In appearances on television shows, in interviews with the leading newspapers and magazines of his time, AIi presented himself as a strong and unapologetic accuser of the evils of the white race and a supporter of black segregation from it.

This was and is controversial and Ali later softened his stance on both issues but he pursued his aims in the 1960s with the bravery that marked his boxing, though many point out persuasively that Ali was easily influenced by the rhetoric and ideas of such as Malcolm X and Elijah Muhammad, leader of the Nation of Islam.
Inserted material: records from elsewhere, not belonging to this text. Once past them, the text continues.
Te 4.092 4.108 0.011
Te 4.087 8.163 -0.001
Te 4.09 12.227 0.011
Sr 2.067 2.041 1.828
Sr 6.095 2.041 1.83
Sr 10.207 2.039 1.807
Sr 10.209 6.138 1.815
Sr 10.208 10.198 1.817
Sr 2.029 6.158 1.88
Sr 6.137 6.16 1.881
Sr 2.028 10.174 1.882
Sr 6.138 10.173 1.882
O 8.119 2.043 3.323
O 12.293 2.043 3.323
O 10.208 8.167 3.282
O 4.081 2.04 3.446
O 10.206 4.035 3.354
O 2.051 4.099 3.413
O 6.112 4.099 3.411
O 4.083 6.137 3.418
O 4.083 10.192 3.414
O 2.05 12.233 3.415
O 6.112 12.232 3.414
O 10.205 12.297 3.354
O 8.204 6.123 3.457
O 12.21 6.122 3.455
O 8.205 10.209 3.461
O 12.21 10.209 3.467
Sc 8.134 4.053 3.64
Sc 12.278 4.052 3.639
O 1.995 8.164 3.556
O 6.172 8.165 3.556
Sc 8.134 12.28 3.64
Sc 12.277 12.28 3.642
Sc 4.081 4.081 3.699
Sc 4.081 12.248 3.701
Sc 4.084 8.164 3.752
Sc 8.233 8.166 3.764
Sc 12.182 8.164 3.765
Sr 10.207 5.663 5.23
Sr 10.204 10.668 5.234
Sr 6.038 6.06 5.383
Sr 14.374 6.061 5.383
Sr 6.032 10.269 5.384
Sr 14.383 10.268 5.383
Sr 6.152 14.292 5.36
Sr 10.207 14.291 5.353
Sr 14.26 14.291 5.361
O 8.232 4.024 5.647
O 12.178 4.027 5.648
O 8.243 12.314 5.648
O 12.167 12.315 5.65
O 4.083 4.178 5.693
O 4.083 8.176 5.716
O 4.08 12.147 5.694
O 11.926 8.15 5.798
O 8.489 8.164 5.797
Sc 10.208 8.161 6.768
O 10.197 6.395 7.674
O 10.212 9.926 7.672
O 6.063 6.211 7.822
O 14.349 6.209 7.822
O 6.065 10.129 7.825
O 14.344 10.129 7.822
O 6.211 14.285 7.772
O 10.209 14.303 7.755
O 14.203 14.289 7.773
Sr 8.115 4.003 8.083
Sr 12.301 3.999 8.084
Sr 4.082 4.107 8.104
Sr 4.081 8.167 8.116
Sr 4.084 12.232 8.105
Sr 8.106 12.332 8.085
Sr 12.307 12.332 8.085
Sr 7.685 8.169 8.234
Sr 12.727 8.17 8.236
Sc 10.206 6.181 9.706
Sc 10.207 10.149 9.703
Sc 10.209 14.29 9.72
Sc 6.091 6.093 9.832
Sc 14.321 6.094 9.831
Sc 6.091 10.242 9.834
Sc 14.321 10.242 9.832
Sc 6.126 14.292 9.765
Sc 14.29 14.291 9.767
O 10.208 12.207 9.92
O 10.207 16.373 9.931
O 8.162 6.162 10.015
O 12.251 6.161 10.011
O 8.163 10.17 10.012
O 12.251 10.171 10.016
O 8.18 14.29 10.048
O 12.237 14.29 10.05
O 16.332 14.291 10.021
O 6.139 16.321 10.049
O 16.33 6.079 10.147
O 6.076 8.167 10.117
O 10.206 8.165 10.14
O 14.338 8.167 10.117
O 16.33 10.254 10.147
O 6.139 12.262 10.055
O 14.275 12.261 10.054
O 14.276 16.322 10.05
Sr 8.177 8.165 11.649
Sr 12.234 8.165 11.645
Sr 8.199 12.239 11.589
Sr 12.215 12.239 11.589
Sr 16.332 12.28 11.639
Sr 8.196 16.341 11.591
Sr 12.216 16.341 11.59
Sr 16.332 16.302 11.639
Sr 16.332 8.166 11.664
Te 6.151 14.282 13.447
Te 14.258 14.281 13.447
Te 6.137 10.227 13.468
Te 14.265 10.232 13.467
Te 6.147 18.356 13.468
Te 14.263 18.363 13.466

One interstitial Sc atom (O54Sc19Sr36Te9, charge +2, atomic moments summing to 0.6 μB), loosely relaxed in r2SCAN+rVV10:
118
Lattice="12.2481 0 0 0 12.2481 0 6.1241 6.1241 13.4718" pbc="T T T"
Te 0.009 4.12 0.006
Te 8.16 4.119 -0.001
Te 0.01 12.216 0.007
Te 8.158 12.218 0
Te 4.08 4.11 0.08
Te 4.081 12.227 0.088
Sr 2.072 2.039 1.841
Sr 6.092 2.04 1.836
Sr 10.208 2.038 1.803
Sr 10.206 6.151 1.816
Sr 10.207 10.182 1.824
Sr 2.034 6.164 1.883
Sr 6.134 6.165 1.883
Sr 2.031 10.167 1.888
Sr 6.134 10.168 1.885
O 8.128 2.04 3.303
O 12.286 2.04 3.319
O 10.207 4.04 3.333
O 10.207 8.164 3.32
O 10.207 12.286 3.333
O 2.049 4.098 3.415
O 6.116 4.098 3.409
O 4.083 6.141 3.429
O 12.217 6.126 3.448
O 4.082 10.189 3.418
O 2.046 12.231 3.424
O 6.117 12.232 3.419
O 4.081 2.04 3.459
O 8.196 6.125 3.458
O 8.196 10.205 3.465
O 12.216 10.2 3.477
Sc 8.139 4.051 3.628
Sc 12.274 4.054 3.634
O 1.997 8.163 3.568
O 6.167 8.164 3.561
Sc 8.141 12.279 3.636
Sc 12.27 12.274 3.644
Sc 4.084 4.079 3.692
Sc 4.084 12.251 3.693
Sc 4.083 8.165 3.769
Sc 8.226 8.165 3.807
Sc 12.186 8.16 3.808
Sr 10.2 5.705 5.197
Sr 10.194 10.617 5.216
Sr 6.037 6.046 5.38
Sr 14.379 6.04 5.379
Sr 6.023 10.278 5.382
Sr 14.403 10.288 5.38
Sr 6.194 14.295 5.367
Sr 10.205 14.287 5.352
Sr 14.228 14.292 5.365
O 8.219 3.994 5.628
O 12.189 4.017 5.636
O 8.244 12.339 5.637
O 12.166 12.328 5.644
O 4.086 4.191 5.687
O 4.087 8.192 5.731
O 4.08 12.129 5.687
O 11.95 8.113 5.838
O 8.453 8.158 5.831
Sc 10.212 8.131 6.88
O 10.1 6.16 7.583
O 10.157 10.092 7.594
O 6.028 6.19 7.816
O 14.409 6.186 7.814
O 6.036 10.158 7.819
O 14.391 10.17 7.817
O 6.217 14.276 7.759
O 10.224 14.314 7.753
O 14.181 14.283 7.76
Sr 12.231 4.029 8.075
Sr 4.088 4.126 8.096
Sr 8.199 4.066 8.069
Sr 4.093 8.167 8.128
Sr 4.089 12.22 8.095
Sr 8.171 12.287 8.077
Sr 12.25 12.305 8.079
Sr 7.633 8.173 8.196
Sr 12.817 8.181 8.187
Sc 10.204 6.295 9.633
Sc 10.208 10.045 9.644
Sc 6.145 14.295 9.737
Sc 10.209 14.294 9.722
Sc 14.274 14.295 9.743
Sc 6.093 6.091 9.828
Sc 14.327 6.091 9.822
Sc 6.092 10.249 9.831
Sc 14.328 10.252 9.83
O 10.211 12.178 9.909
O 10.212 16.407 9.927
O 8.156 6.197 9.991
O 12.256 6.2 9.952
O 8.158 10.144 9.988
O 12.257 10.14 9.971
O 16.331 14.295 9.994
O 6.043 8.17 10.105
O 14.378 8.171 10.106
O 6.153 12.265 10.067
O 14.262 12.266 10.068
O 8.191 14.291 10.062
O 12.227 14.292 10.067
O 6.152 16.323 10.059
O 14.26 16.324 10.058
O 16.333 6.064 10.165
O 16.333 10.276 10.163
O 10.194 8.17 10.463
Sr 8.223 12.222 11.568
Sr 12.193 12.221 11.569
Sr 16.333 12.304 11.625
Sr 16.332 16.286 11.625
Sr 8.223 16.365 11.566
Sr 12.191 16.368 11.566
Sr 8.148 8.165 11.681
Sr 12.259 8.166 11.666
Sr 16.331 8.168 11.66
Te 14.276 14.291 13.45
Te 6.14 14.287 13.451
Te 10.206 14.286 13.465

O in place of one Sr atom (O55Sc18Sr35Te9, charge -2), loosely relaxed in r2SCAN+rVV10:
117
Lattice="12.2481 0 0 0 12.2481 0 6.1241 6.1241 13.4718" pbc="T T T"
Te 8.198 4.039 0.013
Te 0.006 4.058 0.002
Te 0.163 8.131 0.006
Te 3.596 8.214 0.033
Te 8.496 8.176 0.033
Te 4.099 12.211 0.022
Te 8.166 12.219 0.018
Te 12.245 12.237 0.026
O 5.589 8.434 0.139
Sr 6.141 6.274 1.528
Sr 6.131 2.023 1.845
Sr 6.163 10.171 1.827
Sr 2.045 2.018 1.888
Sr 10.21 2.028 1.881
Sr 2.018 6.051 1.887
Sr 10.242 6.091 1.853
Sr 10.253 10.21 1.904
Sr 1.986 10.259 1.944
O 6.122 4.064 3.284
O 4.088 6.132 3.316
O 8.165 6.121 3.283
O 4.079 10.195 3.33
O 8.167 2.036 3.435
O 12.248 2.033 3.404
O 2.052 4.052 3.417
O 12.256 6.09 3.37
O 10.228 8.145 3.409
O 6.128 8.166 3.351
O 8.196 10.195 3.43
O 10.229 12.25 3.39
O 4.092 2.024 3.471
O 10.207 4.072 3.493
O 2.03 8.156 3.478
O 6.138 12.245 3.477
O 2.029 12.259 3.472
Sc 4.119 4.108 3.646
Sc 8.134 4.111 3.646
O 12.245 10.202 3.578
Sc 12.249 4.065 3.743
Sc 4.084 8.144 3.661
Sc 8.169 8.131 3.652
Sc 4.098 12.225 3.735
Sc 8.179 12.239 3.73
Sc 12.251 8.125 3.767
Sc 12.242 12.259 3.842
Sr 6.131 6.111 5.315
Sr 6.135 14.427 5.34
Sr 14.254 6.091 5.405
Sr 10.184 6.168 5.396
Sr 6.074 10.145 5.356
Sr 14.43 10.15 5.402
Sr 10.113 10.171 5.395
Sr 10.193 14.243 5.396
Sr 14.274 14.346 5.39
O 4.212 4.16 5.631
O 7.95 4.17 5.629
O 8.186 8.061 5.637
O 4.136 8.224 5.642
O 12.392 4.079 5.705
O 12.21 7.891 5.712
O 4.053 12.006 5.691
O 8.344 12.201 5.694
O 12.178 12.422 5.807
O 6.082 6.197 7.744
O 10.11 9.846 7.739
O 14.338 9.863 7.744
O 6.097 14.156 7.738
O 14.634 14.443 7.729
O 10.005 14.654 7.713
O 10.158 6.008 7.808
O 14.4 6.094 7.805
O 6.219 10.186 7.755
Sr 4.058 4.112 8.043
Sr 8.188 4.136 8.029
Sr 12.184 4.127 8.106
Sr 4.036 8.109 8.062
Sr 8.168 8.145 8.058
Sr 12.252 8.137 8.095
Sr 8.052 12.221 8.055
Sr 4.145 12.3 8.06
Sr 12.263 12.195 8.289
O 10.072 12.227 9.617
Sc 10.179 14.29 9.641
Sc 6.111 6.129 9.713
Sc 6.123 10.16 9.733
Sc 10.211 10.158 9.693
Sc 14.286 10.161 9.708
O 14.42 12.214 9.691
Sc 6.124 14.273 9.724
O 12.252 14.348 9.688
Sc 14.322 14.268 9.678
Sc 10.209 6.089 9.803
Sc 14.293 6.087 9.798
O 12.244 10.088 9.812
O 12.252 6.097 10.019
O 6.129 12.211 10.044
O 6.118 16.321 9.976
O 8.15 6.112 10.051
O 16.342 6.106 10.103
O 6.125 8.142 10.094
O 10.197 8.117 10.149
O 8.161 10.146 10.087
O 16.342 10.146 10.054
O 8.143 14.281 10.062
O 16.362 14.268 10.135
O 14.311 16.299 10.13
O 14.303 8.119 10.154
O 10.208 16.303 10.193
Sr 8.211 12.18 11.499
Sr 16.291 12.2 11.54
Sr 8.126 16.353 11.545
Sr 8.173 8.149 11.607
Sr 12.252 8.203 11.589
Sr 16.326 8.151 11.611
Sr 16.36 16.306 11.587
Sr 12.266 16.1 11.651
Te 10.195 10.192 13.469

O in place of one Sr atom (O55Sc18Sr35Te9, charge -4), relaxed in r2SCAN+rVV10:
117
Lattice="12.2481 0 0 0 12.2481 0 6.1241 6.1241 13.4718" pbc="T T T"
Te 12.256 4.075 0.022
Te 0.012 8.172 0.015
Te 8.164 12.239 0.043
Te 12.256 12.239 0.042
Te 4.092 4.067 0.123
Te 8.191 4.066 0.063
Te 4.091 8.167 0.123
Te 8.192 8.17 0.057
Sr 2.061 2.063 1.85
Sr 6.139 2.042 1.858
Sr 10.189 2.05 1.92
Sr 2.039 6.139 1.877
Sr 6.147 6.135 1.874
Sr 10.225 6.141 1.92
Sr 2.042 10.191 1.862
Sr 6.136 10.197 1.855
Sr 10.207 10.182 2.027
O 12.256 2.079 3.31
O 2.07 12.264 3.303
O 6.115 12.252 3.333
O 4.105 2.042 3.411
O 2.059 4.095 3.379
O 6.132 4.08 3.357
O 4.085 6.125 3.398
O 8.181 6.131 3.351
O 12.268 6.134 3.423
O 2.046 8.167 3.353
O 6.13 8.169 3.386
O 4.089 10.208 3.407
O 8.12 10.195 3.404
O 12.29 10.208 3.447
O 8.152 2.052 3.471
O 10.215 4.093 3.52
O 10.219 8.108 3.5
O 10.201 12.274 3.479
Sc 12.291 12.274 3.644
Sc 4.092 4.089 3.684
Sc 12.291 4.105 3.733
Sc 4.088 8.156 3.67
Sc 4.083 12.25 3.676
Sc 8.137 12.237 3.739
Sc 8.143 4.104 3.751
Sc 8.161 8.172 3.798
Sc 12.268 8.18 3.828
Sr 10.07 6.152 5.437
Sr 14.331 6.15 5.425
Sr 6.044 10.19 5.381
Sr 14.328 10.189 5.425
Sr 6.04 14.334 5.379
Sr 10.396 14.349 5.443
Sr 6.104 6.112 5.453
Sr 14.229 14.233 5.453
O 4.09 8.161 5.65
O 4.097 12.217 5.645
O 12.383 12.435 5.575
O 12.398 3.985 5.693
O 4.205 4.099 5.654
O 8.026 4.27 5.707
O 7.959 7.886 5.727
O 12.618 8.051 5.745
O 7.954 12.159 5.68
Sr 10.378 10.929 5.94
O 10.243 9.398 7.646
O 10.192 15.004 7.622
O 14.668 10.09 7.744
O 14.694 14.403 7.747
O 5.949 6.123 7.843
O 10.244 6.113 7.823
O 14.468 6.073 7.815
O 5.963 10.259 7.784
O 5.971 14.216 7.781
O 10.082 12.161 8.02
Sr 7.694 12.253 8.031
Sr 4.076 4.086 8.065
Sr 8.29 4.099 8.135
Sr 12.134 4.114 8.121
Sr 4.069 8.148 8.07
Sr 8.283 8.118 8.114
Sr 12.179 8.082 8.112
Sr 4.011 12.241 8.054
Sc 10.289 13.831 9.299
Sc 10.273 10.523 9.382
Sc 14.282 14.249 9.648
Sc 14.282 10.228 9.652
Sc 6.116 6.114 9.796
Sc 10.218 6.129 9.833
Sc 14.315 6.1 9.785
Sc 6.088 10.185 9.762
O 8.211 14.172 9.848
Sc 6.093 14.292 9.764
O 8.19 10.277 9.872
O 12.237 14.283 9.93
O 12.255 10.176 9.977
O 8.158 6.124 10.069
O 12.277 6.118 10.07
O 6.139 8.168 10.116
O 14.302 8.162 10.07
O 6.07 12.238 10.108
O 14.412 12.239 10.094
O 6.165 16.306 10.109
O 10.207 16.35 10.127
O 14.284 16.298 10.103
O 16.338 6.103 10.215
O 10.206 8.165 10.159
O 16.328 10.172 10.178
O 16.335 14.31 10.176
O 10.25 12.213 10.596
Sr 8.241 8.249 11.542
Sr 12.212 8.241 11.545
Sr 12.339 12.236 11.527
Sr 8.265 16.223 11.532
Sr 12.19 16.222 11.532
Sr 16.308 8.17 11.623
Sr 8.182 12.238 11.595
Sr 16.328 12.243 11.618
Sr 16.312 16.301 11.641
Te 10.208 6.122 13.459

O in place of one Sr atom (O55Sc18Sr35Te9, charge -3, atomic moments summing to 0.7 μB), relaxed in r2SCAN+rVV10:
117
Lattice="12.2481 0 0 0 12.2481 0 6.1241 6.1241 13.4718" pbc="T T T"
Te 4.073 4.043 0.024
Te 8.184 4.041 0.026
Te 8.562 8.141 0.006
Te 0.012 8.164 0.004
Te 4.096 12.208 0.007
Te 8.156 12.218 0.005
Te 12.25 12.236 0.015
O 5.955 8.568 0.183
Sr 6.127 6.386 1.416
Sr 2.04 2.018 1.884
Sr 6.124 2.028 1.858
Sr 10.212 2.029 1.887
Sr 2.013 6.088 1.858
Sr 10.24 6.095 1.853
Sr 2.002 10.211 1.899
Sr 6.15 10.198 1.852
Sr 10.247 10.205 1.898
O 6.116 4.038 3.333
O 8.17 6.122 3.312
O 4.074 10.204 3.346
O 8.176 2.036 3.413
O 12.248 2.034 3.414
O 2.044 4.055 3.395
O 4.066 6.13 3.374
O 12.252 6.094 3.367
O 6.127 8.167 3.38
O 10.22 8.151 3.434
O 2.022 12.247 3.435
O 10.23 12.25 3.38
O 4.072 2.021 3.454
O 10.208 4.069 3.497
O 2.028 8.163 3.46
O 8.191 10.205 3.458
O 6.134 12.273 3.54
Sc 4.105 4.108 3.638
Sc 8.132 4.111 3.645
Sc 4.084 8.146 3.647
O 12.243 10.196 3.569
Sc 12.254 4.071 3.741
Sc 8.162 8.134 3.658
Sc 4.078 12.228 3.739
Sc 8.184 12.247 3.749
Sc 12.248 8.125 3.757
Sc 12.246 12.25 3.823
Sr 6.125 6.107 5.294
Sr 6.125 14.427 5.339
Sr 14.263 6.087 5.389
Sr 10.173 6.163 5.39
Sr 6.052 10.12 5.351
Sr 10.125 10.173 5.392
Sr 14.406 10.151 5.391
Sr 10.189 14.248 5.405
Sr 14.281 14.339 5.392
O 4.175 4.119 5.632
O 7.969 4.142 5.634
O 8.169 8.062 5.644
O 4.137 8.25 5.639
O 12.404 4.099 5.709
O 12.218 7.9 5.708
O 3.99 12.035 5.696
O 8.401 12.252 5.708
O 12.193 12.393 5.796
O 6.08 6.183 7.74
O 10.121 9.833 7.738
O 14.314 9.871 7.744
O 6.229 10.212 7.75
O 6.088 14.149 7.738
O 14.604 14.422 7.731
O 10.06 14.671 7.727
O 10.107 6.028 7.804
O 14.451 6.123 7.795
Sr 4.048 4.099 8.047
Sr 8.2 4.121 8.044
Sr 12.167 4.102 8.122
Sr 4.024 8.096 8.054
Sr 8.18 8.126 8.058
Sr 12.245 8.139 8.091
Sr 8.046 12.216 8.068
Sr 4.132 12.304 8.064
Sr 12.269 12.193 8.283
O 10.073 12.221 9.598
Sc 6.113 6.119 9.712
Sc 6.125 10.161 9.729
Sc 10.206 10.161 9.694
Sc 14.282 10.157 9.709
O 14.422 12.206 9.701
Sc 6.12 14.271 9.725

It would, therefore, be impossible to write a cultural or traditionally historical account of the 1960s without reference to a boxer. This is both an unusual and significant achievement for anyone who earns a living pounding on someone else’ head.

But if Ali’s greatness is measured in his sporting prowess and his political and social importance it is complemented by his precise stature as a human being.

This is where the Ali story becomes deeply fascinating. The best writers of an age were drawn to Ali because they sensed and then discovered that this was a personality who could not be captured by mere cliché. Ali was contradiction. He was brave when facing brutal opponents but scared of flying. He was kind to children but largely absent to his own offspring. He was generous in the most fleeting of encounters but mean, and desperately so, to some of his opponents. His treatment of Joe Frazier was a disgrace. He was a serial philanderer and was accused of abusing his wives physically and emotionally.

He was, in short, bruised and flawed, with his conspicuousness greatness matched by his desperate faults. This is what made him a veritable drug for writers and one that they could and can return to without restraint.

But there is yet another characteristic that attracts writers. Most dramatically, Ali changed. The beautiful physical specimen became a shambling old man far before his time, dying aged 74 just more than a year ago. The blustering, goading boxing champion became a reflective senior. He spoke of regret, he made apologies, he distanced himself from hate, embracing love.

The wrongs remain on his record. But in later years Ali found a redemption that lay curiously in his physical deterioration. He stated constantly that The Greatest was an invention, part fun, part in recognition of his worldly achievements. But he was just a man, subject to the will of Allah, his guiding force, and to time that relentless pursuer of all.

His life, then, had covered so much ground, his character had been so profound and superficial, so obdurate and so mallleable, that the contradictions screamed for attention. The writers were both attentive and stimulated.

There is great writing on The Greatest and Eigg adds to this even in the sure realisation that this first biography of Ali from birth to death cannot and will not be the last word.

It is appropriate, though, that Ali provided the most pithy and irrefutable words on his extraordinary life. When once asked to describe himself, he said: “Me. Wheee.” There is rhyme and substantial reason in that.